I want to bypass a room thermostat so that it is effectively permanently "on". I think I just need to jump two wires, but which two? Or am I wrong anyway?
I have four wires labelled NO (normally open), COM (common), L (live) and N (neutral).
Jumping NO and COM seems to do nothing (that was my first attempt - my simplistic view was that this was the thermostat "switch"). Jumping L and NO turns on the CH but it still runs even when the controller is off.
N/C means normally closed and N/O means normally open however what is normal can change, so although N/O would be used in most thermostats to power the central heating, with the flowmasta thermostat I fitted there was a small switch so N/C could be used. The idea was N/O could be used to supply an air conditioning unit, so if the batteries become discharged it would not auto start, but it did mean you could use N/C to supply central heating.
In the main we have the programmer that supplies the thermostats, and the thermostats supply the motorised valves, and the motorised valves supply the boiler, however in some cases the tank thermostat supplies the boiler direct without going through the motorised valve.
With some of the Smart thermostats the thermostat supplies the programmer and programmer does switching.

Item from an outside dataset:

face has some bare dimers, whose reactions are left out, and can outweigh those that are given.", "r²SCAN+rVV10": 0.48, "rev-vdW-DF2": 0.4, "optB88-vdW": 0.46, "HSE06-D3(BJ)": 0.39, "ωB97M-V": 0.39}, {"member": "TiN(111), with a full layer of F in the places of the next N", "r²SCAN+rVV10": 0.54, "rev-vdW-DF2": 0.54, "optB88-vdW": 0.58}, {"member": "TiN(111), with a full layer of O in the places of the next N, and H on one O in three", "note": "Our oxidised TiN ends in a closed, ordered layer, in which each O is bonded to three Ti, with no terminal OH or open Ti. In r²SCAN+rVV10 at 250 °C, eight inhibitors reacted 3 to 26 decades more slowly on it than on our amorphous TiO₂, so a real, disordered oxide on TiN may be far more reactive.", "r²SCAN+rVV10": 0.08, "rev-vdW-DF2": 0.1, "optB88-vdW": 0.14}, {"member": "amorphous Si₃N₄ with 4.3 NH₂ and 4.3 NH per nm²", "r²SCAN+rVV10": 0.23, "rev-vdW-DF2": 0.23, "optB88-vdW": 0.26, "HSE06-D3(BJ)": 0.18, "ωB97M-V": 0.16}, {"member": "amorphous WO₃ with 4.1 OH per nm² (a model of tungsten's native oxide)", "note": "On oxidised W: D3's coefficients for W switch near these structures, by a step of about 0.13 eV for each such atom, so HSE06-D3(BJ)'s values are less sure.", "r²SCAN+rVV10": 0.03, "rev-vdW-DF2": 0.05, "optB88-vdW": 0.03, "HSE06-D3(BJ)": 0.16}, {"member": "bare C54-TiSi₂(001)", "note": "On TiSi₂(001): The face has rearranged under the bound molecule, in that 4 of its Si–Si bonds parted. The binding includes that, and no barrier to it was searched for. The bound molecule has a bond far longer than in the gas (Ru–C, by 84%), so it's only loosely called whole. Its binding, and the barriers that count from it, are those of a molecule that has already opened or partly come apart.", "r²SCAN+rVV10": -1.2, "rev-vdW-DF2": -1.17, "optB88-vdW": -1.05}, {"member": "bare Mo(110)", "note": "On Mo(110): The bound molecule comes within 2.2 Å of its periodic image, so its energy includes that contact. The bound molecule has a bond far longer than in the gas (Ru–C, by 67%), so it's only loosely called whole. Its binding, and the barriers that count from it, are those of a molecule that has already opened or partly come apart.", "r²SCAN+rVV10": -2.86, "rev-vdW-DF2": -2.67, "optB88-vdW": -2.35}, {"member": "bare NiAl(110)", "r²SCAN+rVV10": 0.39, "rev-vdW-DF2": 0.34, "optB88-vdW": 0.44}, {"member": "bare Pt(111)", "note": "On Pt(111): The bound molecule comes within 2.8 Å of its periodic image, so its energy includes that contact. The bound molecule has a bond far longer than in the gas (Ru–C, by 109%), so it's only loosely called whole. Its binding, and the barriers that count from it, are those of a molecule that has already opened or partly come apart. The program warned of the electronic state or energy of the bound molecule (unconfirmed nonmagnetic state).", "r²SCAN+rVV10": -1.25, "rev-vdW-DF2": -0.89, "optB88-vdW": -0.66}, {"member": "bare Ru(0001)", "note": "On Ru(0001): The bound molecule comes within 2.9 Å of its periodic image, so its energy includes that contact. The bound molecule has a bond far longer than in the gas (Ru–C, by 111%), so it's only loosely called whole. Its binding, and the barriers that count from it, are those of a molecule that has already opened or partly come apart.", "r²SCAN+rVV10": -1.67, "rev-vdW-DF2": -1.41, "optB88-vdW": -1.05}, {"member": "bare TiN(100)", "r²SCAN+rVV10": 0.27, "rev-vdW-DF2": 0.32, "optB88-vdW": 0.41}, {"member": "bare W(110)", "note": "On W(110): The bound molecule comes within 2.8 Å of its periodic image, so its energy includes that contact. The bound molecule has a bond far longer than in the gas (Ru–C, by 83%), so it's only loosely called whole. Its binding, and the barriers that count from it, are those of a molecule that has already opened or partly come apart.", "r²SCAN+rVV10": -2.46, "rev-vdW-DF2": -2.05, "optB88-vdW": -1.51}, {"member": "wurtzite CoO(0001) with 5.7 bridging OH per nm² (a model of cobalt's native oxide)", "note": "On the cobalt oxide, rev-vdW-DF2 and optB88-vdW nearly close the slab's gap (to 0.1 and 0.2 eV, against 0.9 in r²SCAN+rVV10 and 2.6 in HSE06-D3(BJ)), so their values there deserve less trust. For two layers' loss by heat they put the products 0.4 to 1.1 eV (18 to 36%) below r²SCAN+rVV10's, where HSE06-D3(BJ) put them 0.3 eV above.", "r²SCAN+rVV10": 0.28, "rev-vdW-DF2": 0.37, "optB88-vdW": 0.39, "HSE06-D3(BJ)": 0.3}], "agreement": {"margin": 0.05, "all methods": {"on_each_member's_sign": {"agree": 13, "disagree": 1, "too_close_to_tell": 1}, "on_each_pair's_order": {"agree": 88, "disagree": 1, "too_close_to_tell": 16}}, "rev-vdW-DF2 against r²SCAN+rVV10": {"on_each_member's_sign": {"agree": 13, "disagree": 1, "too_close_to_tell": 1}, "on_each_pair's_order": {"agree": 93, "disagree": 0, "too_close_to_tell": 12}, "mean_difference": 0.103, "mean_absolute_difference_as_percent_of_the_mean_size": 15.2, "mean_absolute_difference_in_changes_between_members_as_percent_of_their_mean_size": 13.6}, "optB88-vdW against r²SCAN+rVV10": {"on_each_member's_sign": {"agree": 13, "disagree": 1, "too_close_to_tell": 1}, "on_each_pair's_order": {"agree": 92, "disagree": 1, "too_close_to_tell": 12}, "mean_difference": 0.242, "mean_absolute_difference_as_percent_of_the_mean_size": 30.7, "mean_absolute_difference_in_changes_between_members_as_percent_of_their_mean_size": 25.4}, "HSE06-D3(BJ) against r²SCAN+rVV10": {"on_each_member's_sign": {"agree": 4, "disagree": 0, "too_close_to_tell": 1}, "on_each_pair's_order": {"agree": 6, "disagree": 0, "too_close_to_tell": 4}, "mean_difference": 0.0, "mean_absolute_difference_as_percent_of_the_mean_size": 25.9, "mean_absolute_difference_in_changes_between_members_as_percent_of_their_mean_size": 49.0}, "ωB97M-V against r²SCAN+rVV10": {"on_each_member's_sign": {"agree": 2, "disagree": 0}, "on_each_pair's_order": {"agree": 1, "disagree": 0}, "mean_difference": -0.08, "mean_absolute_difference_as_percent_of_the_mean_size": 22.5, "mean_absolute_difference_in_changes_between_members_as_percent_of_their_mean_size": 8.0}}}]}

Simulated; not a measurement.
{"formula": "Mg2CdSeS2", "space_group": "Cmc2_1", "property": "dielectric response", "method": {"name": "r²SCAN perturbation theory for the field, and r²SCAN+rVV10 finite displacements for the vibrations, at 0 K", "program": "dft", "known_error": "In our tests against measurements, in r²SCAN, electronic permittivities of main-group and closed-shell compounds were typically 4% too high (65 crystals), and static ones under 20 were 4% off (85, mostly measured at room temperature)."}, "notes": ["The indices and the reflectance, at normal incidence, hold well below the gap and above the vibrations, and the polarisability is by Clausius and Mossotti's relation. A single permittivity is a mean over directions, and the single index and the reflectance follow from the mean electronic permittivity. The principal indices are listed lowest first, and the birefringence is their spread.", "Tensors have x along a and y in the plane of a and b, and a Born tensor is that of the atom at its site's listed position, with a row for each direction of the field.", "The listed frequencies are harmonic, at Γ and transverse, with each degenerate set given once. Stability away from Γ wasn't calculated.", "The static permittivity is for a cell that keeps its shape, so it leaves out any part from a piezoelectric strain.", "The remaining notes are on the crystal's structure and ground state.", "The gap in r²SCAN+rVV10 is typically 20 to 30% too narrow, by our tests."], "values": {"static_permittivity": 7.28, "electronic_permittivity": 4.46, "ionic_permittivity": 2.83, "refractive_index": 2.11, "principal_refractive_indices": [2.101, 2.104, 2.129], "birefringence": 0.028, "reflectance_below_the_gap": 0.128, "electronic_polarisability_Å3_per_formula_unit": 18.7, "static_permittivity_tensor": [[7.04, 0, 0], [0, 7.07, 0], [0, 0, 7.74]], "electronic_permittivity_tensor": [[4.41, 0, 0], [0, 4.42, 0], [0, 0, 4.53]], "born_charges_e": [{"site": "Mg", "mean": 1.92, "tensor": [[1.94, 0.17, -0.09], [-0.17, 1.91, 0.06], [0.13, -0.07, 1.92]]}, {"site": "Cd", "mean": 2.11, "tensor": [[2.01, 0, 0], [0, 2.05, 0.09], [0, -0.14, 2.26]]}, {"site": "Se", "mean": -1.88, "tensor": [[-1.78, 0, 0], [0, -1.85, 0.03], [0, -0.02, -2.01]]}, {"site": "S", "mean": -2.04, "tensor": [[-2.05, -0.02, 0.01], [0.11, -2.01, -0.01], [0.03, -0.01, -2.04]]}], "infrared_active_frequencies_cm-1": [51, 69, 87, 100, 101, 129, 147, 159, 165, 175, 179, 208, 234, 246, 258, 263, 283, 301, 312, 333, 335, 341, 345, 347, 351], "permittivity_that_each_adds": [0.01, 0.0, 0.13, 0.07, 0.06, 0.01, 0.01, 0.16, 0.05, 0.17, 0.17, 0.0, 0.0, 0.07, 0.35, 0.03, 0.1, 0.02, 0.18, 0.41, 0.02, 0.46, 0.01, 0.0, 0.33], "other_optical_frequencies_cm-1": [54, 95, 139, 216, 247, 297, 336, 344], "highest_polar_longitudinal_frequency_cm-1": 402}, "structure": {"cell": {"a": 12.379, "b": 7.112, "c": 6.644}, "sites": [["Mg", "8b", 0.1739, 0.1601, 0], ["Cd", "4a", 0, 0.3201, 0.4829], ["Se", "4a", 0, 0.3205, 0.8823], ["S", "8b", 0.1735, 0.1604, 0.3684]], "relaxed_in": "r²SCAN+rVV10", "starting_structure": "a calculated one from the Alexandria database"}, "ground_state": {"method": "r²SCAN+rVV10", "program": "dft", "energy_above_hull_meV_per_atom": 59, "magnetic_order": "none"}, "notes_on_the_results": {"notes": ["Of the 2.83 that the ions add to the mean permittivity, 0.46 comes from the vibration at 341 cm⁻¹ (kinetic energy 54% Mg and 46% S), 0.41 from that at 333 cm⁻¹ (65% Mg and 35% S) and 0.35 from that at 258 cm⁻¹ (57% S and 29% Mg). The lowest vibration that adds 0.1 or more is at 87 cm⁻¹ (34% Cd, 34% S and 29% Mg), and adds 0.13. The polar vibrations' mean frequency, weighted by what each adds and taken over inverse squares, is 200 cm⁻¹. That leaves out those under 87 cm⁻¹, which together add only 0.01.", "The lowest optical vibration's kinetic energy is 57% Cd, 25% Se and 10% S, and the highest one's 54% Mg and 45% S."]}, "run_times": {"this_property": ["r²SCAN+rVV10 finite-difference Γ-point phonons with their ground state (12 atoms, 72 k-points): 1.9 min on 16 vCPUs (AMD EPYC).", "r²SCAN DFPT permittivity and Born charges with their ground state (12 atoms, 72 k-points, further k-points of its own for the field's response): 50 s on 16 vCPUs (Intel Xeon).", "Together these used 43 vCPU-minutes."]}}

In the main we use plans, there is the Y, S, W and C the latter came in at least three versions, a combi boiler will normally use a W plan inside the boiler, but for us the user it just has a thermostat there is not programmer.
There are three basic connections for the thermostat, one is 230 volt, the other is 24 volt and last is a varying voltage that does not switch boiler off/on but tells the boiler what output to deliver.

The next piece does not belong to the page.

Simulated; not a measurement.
{"formula": "BaLaBiNiO6", "space_group": "P1", "property": "surface energy and band edges", "of": {"face": "(0 1 0)", "terminations": ["Ba, with O at 0.22 Å beneath it as cut", "O, with Bi at 0.73 Å beneath it as cut"]}, "method": {"name": "r²SCAN+U (U = 2.4 eV on Ni) on a slab", "program": "dft"}, "notes": ["The slab's two sides differ, so its energy and stress are their means, and any pair of numbers is in the order of the terminations.", "With a U, the d or f electrons at a face may have several states, and no other was sought.", "The slab is bare and stoichiometric. A learned potential (PET-OMat) chose its cut.", "The values leave out spin–orbit coupling.", "The remaining notes are on the crystal's structure and ground state.", "In our tests on oxides of divalent Mn or Ni, the gap in r²SCAN with a U was mostly too narrow, by up to 1.8 eV.", "r²SCAN+U can choose the wrong magnetic order, or give one to a crystal that really has none."], "caution": "Some of these results are doubtful; see the notes after them.", "structure": {"cell": {"a": 5.783, "b": 5.785, "c": 5.802, "alpha": 119.53, "beta": 119.63, "gamma": 90.36}, "sites": [["Ba", "1a", 0, 0, 0], ["La", "1a", 0.4877, 0.5181, 0.0034], ["Bi", "1a", 0.7516, 0.2515, 0.5027], ["Ni", "1a", 0.2499, 0.7521, 0.5026], ["O", "1a", 0.0493, 0.4485, 0.4939], ["O", "1a", 0.0517, 0.5197, 0.0062], ["O", "1a", 0.4772, 0.9534, 0.9995], ["O", "1a", 0.4914, 0.0972, 0.5899], ["O", "1a", 0.5337, 0.5333, 0.4648], ["O", "1a", 0.9302, 0.9258, 0.462]], "relaxed_in": "r²SCAN+U (U = 2.4 eV on Ni)", "starting_structure": "a calculated one from the Alexandria database", "slab": {"atoms": 100, "thickness_A": 23.8, "surface_cell": {"a": 5.78, "b": 10.09, "gamma": 89.7}}}, "values": {"mean_surface_energy_J_per_m2": null, "ionisation_energy_eV": null, "electron_affinity_eV": null}, "ground_state": {"method": "r²SCAN+U", "program": "dft", "energy_above_hull_meV_per_atom": 33, "magnetic_order": "antiferromagnetic"}, "notes_on_the_results": {"notes": ["As cut, the slab has an electric field inside, from a polar cut or from charge that passes between its sides, and it wasn't relaxed. Another termination of this face needn't have one. Such a field tilts a slab's levels, and makes its energy depend on its thickness. So its figures are unreliable, and none is given as a value.", "The cut breaks 17.1 Ba–O (2.62 to 3.12 Å), 6.9 Bi–O (2.11 to 2.12 Å), 3.4 La–O (3.26 Å) and 3.4 Ni–O (2.11 Å) bonds per nm², besides 6.9 La–O (3.35 to 3.39 Å) contacts, for the two new faces together.", "The remaining notes are on the crystal's structure and ground state.", "The crystal's relaxation began in space group Cm with 10 atoms in the primitive cell, and didn't keep that symmetry."], "on_the_method": {"known_error": "None applies, since it gives no value."}}, "run_times": {"this_property": ["The learned potential PET-OMat, first guess at the structure, which DFT may not use (20 atoms): 8 s on 4 vCPUs (AMD EPYC).", "The learned potential PET-OMat, screening and relaxations of candidate slabs, 6 runs (at most 96 atoms): from 53 s (1 face) to 4.3 min (12 faces) on 16 vCPUs (AMD EPYC), summing to 11 min.", "r²SCAN+U single point, 29 runs (spin-polarised): from 11 s (20 atoms, 48 k-points) to 16 min (100 atoms, 49 k-points, cell with vacuum) on 16 vCPUs, summing to 1.9 h.", "r²SCAN+U single point, 9 runs (spin-polarised, cell with vacuum): from 7.0 min (120 atoms, 50 k-points) to 31 min (100 atoms, 60 k-points) on 32 vCPUs, summing to 3.0 h.", "r²SCAN+U relaxation in a fixed cell, 6 runs (spin-polarised, cell with vacuum): from 1.8 min (60 atoms, 6 k-points, 7 steps) to 25 min (80 atoms, 28 k-points, 5 steps) on 16 vCPUs (Intel Xeon), summing to 57 min.", "r²SCAN+U relaxation in a fixed cell, 2 runs (28 k-points, spin-polarised, cell with vacuum): 15 min (100 atoms, 4 steps) and 17 min (120 atoms, 7 steps) on 32 vCPUs (Intel Xeon).", "r²SCAN+U single point with band energies (100 atoms, 60 k-points, bands at 22 k-points, spin-polarised, cell with vacuum): 45 min on 32 vCPUs (Intel Xeon).", "r²SCAN+U single point with band energies (20 atoms, 24 k-points, bands at 1 k-point, spin-polarised): 41 s on 4 vCPUs (Intel Xeon).", "r²SCAN+U single point with band energies (100 atoms, 15 k-points, bands at 22 k-points, spin-polarised, cell with vacuum): 16 min on 16 vCPUs (Intel Xeon).", "HSE06 single point with band energies (20 atoms, 24 k-points, bands at 1 k-point, spin-polarised): 54 s on 16 vCPUs (Intel Xeon).", "HSE06 single point (60 atoms, 8 k-points, spin-polarised, cell with vacuum): 8.8 min on 16 vCPUs (AMD EPYC).", "HSE06 single point (80 atoms, 8 k-points, spin-polarised, cell with vacuum): 19 min on 32 vCPUs (Intel Xeon).", "Together these used 201 vCPU-hours.", "These runs were for 8 cuts of its faces together."]}}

So step one is work out how your boiler is controlled, with Com and N/O marked it is unlikely to be connected to the eBus, but could be either 24 or 230 volt.
So what type of boiler? are there motorised valves? if so how many ports? is there a programmer? As said normally Com to N/O would work, and on odd time Com to N/C with some rare systems both N/O and N/C both used but rare.
Just to close this off. I replaced the controller and all was well. It seems that the wireless thermostat receiver had blown and perhaps damaged the controller in the process. COM and NO were the correct terminals for the thermostat. All working well now with new controller and (wired) thermostat. Thanks for the various replies.